The government's ambitious 'Digital India' campaign is heavily based on the growth of mobile broadband. Despite a growing number of smartphone users, 'seamless network experience' is still missing. 3G was expected to turn around things in the telecom segment, but slow expansion and lack of affordable data packs marred the plans. Now, sights are set on LTE – the next generation broadband technology. India's 'digital' campaign is certainly going to depend on the LTE growth.

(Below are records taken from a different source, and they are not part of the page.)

# Output of a DFT surrogate for possibly hypothetical materials

[ML-r²SCAN+rVV10 with HSE06 band edges] Cr(110) on a CaF2(110) substrate: electron barrier = 3.3 eV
Estimates, from a fitted model

For each compound: ML-estimated bandgap [eV]; ML-estimated optical dielectric constant
Ni$_{0.01}$SnPd$_{0.99}$Se$_{3}$ | 1.24, 11
Na$_{2}$Li$_{2}$ReN$_{3}$ | 2.50, 4.6
Sr3In2As4O16 | 3.76, 3.1
Rb$_{0.4}$Cs$_{0.6}$CoCuS$_{3}$ | 1.14, 6.0
Ta$_{2}$Cu$_{3}$O$_{8}$ | 2.53, 4.6
Ir$_{2}$Se$_{3}$ | 0.88, 17
La$_{4}$KAlS$_{8}$ | 3.05, 5.8
SrHf$_{7}$Si$_{2}$S$_{19}$ | 2.29, 6.6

Estimates, from a fitted model

For each compound: ML-estimated point of fusion [K]; ML-estimated thermal conductivity [W m⁻¹ K⁻¹]; ML-estimated enthalpy of formation from the elements [eV/atom]
NdPbCuS3 | 1300 0.78 -1.24
YSbO4 | 2100 5.6 -2.70
Ca5SiAs3 | 1800 1.6 -1.05
Cs6LaSb2Cl15 | 800 0.31 -1.92
CeSbS | 1900 5.7 -1.71
KAl2 | 910 22 -0.05
Ca0.73Ba0.27F2 | 1500 3.4 -4.24
ICl0.2Br0.8 | 330 0.61 -0.14
YCo | 1400 14 -0.17
Tl2Ga3S3Br23 | 420 0.56 -0.57
K2TeIn6 [Fm-3m] | 760 6.0 -0.37
ScGe5 | 900 24 -0.27
Na6Sb2Te3Se3 | 850 0.58 -0.83
YTlF4 | 1100 1.5 -3.50
Ge3SiCo2 | 1200 37 -0.19
RbGaSe2 [I4/mcm] | 1100 1.4 -1.12
InH | 420 21 0.16
Rb2SnP2S6 | 840 0.78 -0.79
Rb2CuF4 [Pnma] | 910 1.3 -2.57
EuRh3 | 1700 18 -0.38
Tm3Al5O12 | 2200 9 -3.68
KAg4Se3 | 1000 0.34 -0.40
Cu(IO4)2 | 600 2.9 -0.30
CaZn1.2Pd0.8 [Imma] | 1100 45 -0.56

1. SrNiH6 (R-3m, rhombohedral): ML-r2SCAN shifted to the HSE06 gap estimated absorption onset relative to the band gap 0.874 eV
2. La2Sc2Mn2Si2O17 (P1): ML-r2SCAN shifted to the HSE06 gap estimated absorption onset relative to the band gap 0.042 eV
3. C7H4Br2O2Se (P2_1, monoclinic): ML-r2SCAN+rVV10 shifted to the HSE06 gap estimated absorption onset relative to the band gap 0.067 eV
4. Hg3(IrO4)Cl (P2_13, cubic): ML-r2SCAN shifted to the HSE06 gap estimated absorption onset relative to the band gap 0.105 eV
5. Rb2CaUTe4 (P-1, triclinic): ML-r2SCAN+rVV10 shifted to the HSE06 gap estimated absorption onset relative to the band gap 0.259 eV
6. Rb4BeBr7 (C2/m): ML-r2SCAN+U+rVV10 shifted to the HSE06 gap estimated absorption onset relative to the band gap 0.066 eV
7. Cs3In2GeTe4As5 (C2, monoclinic): ML-r2SCAN+rVV10 shifted to the HSE06 gap estimated absorption onset relative to the band gap 0.177 eV
8. KSi2AgO4 (P4/mmm, tetragonal): ML-r2SCAN shifted to the HSE06 gap estimated absorption onset relative to the band gap 0.656 eV
9. K2Pb2Ge2O7 (P-3m1): ML-r2SCAN shifted to the HSE06 gap estimated absorption onset relative to the band gap 0.221 eV
10. Pb3(SeS3)2I2 (Pnma, orthorhombic): ML-r2SCAN shifted to the HSE06 gap + SOC estimated absorption onset relative to the band gap 0.143 eV
11. TmNbCuB3O8 (P-1, triclinic): ML-r2SCAN shifted to the HSE06 gap + SOC (remark: 4f levels left out) estimated absorption onset relative to the band gap 0.111 eV
12. ZnMg2O3 (R-3): ML-r2SCAN shifted to the HSE06 gap estimated absorption onset relative to the band gap 0.098 eV
13. CaAl2As2 (P6_3/mmc, hexagonal): ML-r2SCAN+rVV10 shifted to the HSE06 gap estimated absorption onset relative to the band gap 1.332 eV
14. MoHf2O6 (C2/c, monoclinic): ML-r2SCAN+U shifted to the HSE06 gap estimated absorption onset relative to the band gap 0.176 eV
15. Be2CdO2Cl2 (C2/m, monoclinic): ML-r2SCAN+rVV10 shifted to the HSE06 gap estimated absorption onset relative to the band gap 0.351 eV
16. Sr4B4Sb3AsSe16 (Aem2): ML-r2SCAN+rVV10 shifted to the HSE06 gap estimated absorption onset relative to the band gap 0.190 eV
17. Si10H10FeN4O10 (R32, rhombohedral): ML-r2SCAN+rVV10 shifted to the HSE06 gap estimated absorption onset relative to the band gap 1.541 eV
18. MgAlCrS4 (Imma, orthorhombic): ML-r2SCAN+rVV10 shifted to the HSE06 gap estimated absorption onset relative to the band gap 0.271 eV
19. NaCu2AcF8 (I422, tetragonal): ML-r2SCAN shifted to the HSE06 gap estimated absorption onset relative to the band gap 0.045 eV
20. Rb2HgSn3S8 (P2_12_12_1, orthorhombic): ML-r2SCAN+rVV10 shifted to the HSE06 gap estimated absorption onset relative to the band gap 0.120 eV
21. RaZnPH (P3m1, trigonal): ML-r2SCAN shifted to the HSE06 gap estimated absorption onset relative to the band gap 0.246 eV
22. NaLa2ScS5 (Cc): ML-r2SCAN shifted to the HSE06 gap estimated absorption onset relative to the band gap 0.501 eV
23. CsCaInCl6 (Im-3m): ML-r2SCAN+rVV10 shifted to the HSE06 gap estimated absorption onset relative to the band gap 0.162 eV
24. Lu2CoCrO6 (P21/c): ML-r2SCAN+U shifted to the HSE06 gap estimated absorption onset relative to the band gap 0.207 eV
a-Y0.38Ta0.34Si0.28O1.98 by an ML model of a learned potential -> density ρ 5.39 g/cm^3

{"compound": "N2S", "space_group": "Fm-3m", "method": "ML-r²SCAN", "estimated least direct gap [eV]": 3.8}
{"compound": "Na2SrCl4", "space_group": "Cmcm", "method": "ML-r2SCAN+rVV10 shifted to the HSE06 gap", "birefringence at 589 nm": 0.018}
{"compound": "Ni2Sn4Os3", "space_group": "Fdd2", "method": "ML-GGA-PBEsol", "volume [Å³ per atom]": 17}
{"compound": "ScAl2N4", "space_group": "R-3m", "method": "ML-r²SCAN", "density [g/cm³]": 3.2}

However, factors such as low-cost device ecosystem, data growth and additional spectrum in relevant bands are equally important factors that'll help achieve the Digital India vision. Mr. Ajay Gupta, Vice President and Head of Strategy & Marketing at Ericsson India, says: “Mobile Broadband will be the platform on which the ‘Digital India’ vision can be delivered. For this we will need the release of additional spectrum in the relevant bands. This will contribute to affordability of services, and harmonization of spectrum will allow a lower-cost device ecosystem to evolve. Operators in India have far less spectrum than their peers globally with high mobile broadband penetration. Spectrum will play a key role in driving mobile broadband growth in India in the long run, and will be an increasingly important driver of capacity, user experience, and quality.”
Ericsson has released White Paper entitled “India 2020: Bringing the Networked Society to Life” on the role of government and industry towards making ‘Digital India’ a reality by the year 2020. According to the Ericsson White Paper, to fulfill the Indian Government’s Vision for broadband inspired growth, operators will need access to more spectrum from the government and will themselves need to build new network capabilities and new revenue models so that a viable, long-term strategy can be evolved.
The White Paper proposes that the Indian government’s broadband penetration target of 600 million connections by 2020 can be achieved if sufficient spectrum is made available in a timely way in globally harmonized bands.
Additionally, the industry and government must work together to ensure contiguity of spectrum to deliver higher bandwidth per user. The availability of sub-USD50 handsets, accelerated and streamlined spectrum allocation process, differentiated 3G and 4G networks based on high speeds, attractive data packages and good user experience will be critical to driving demand in India.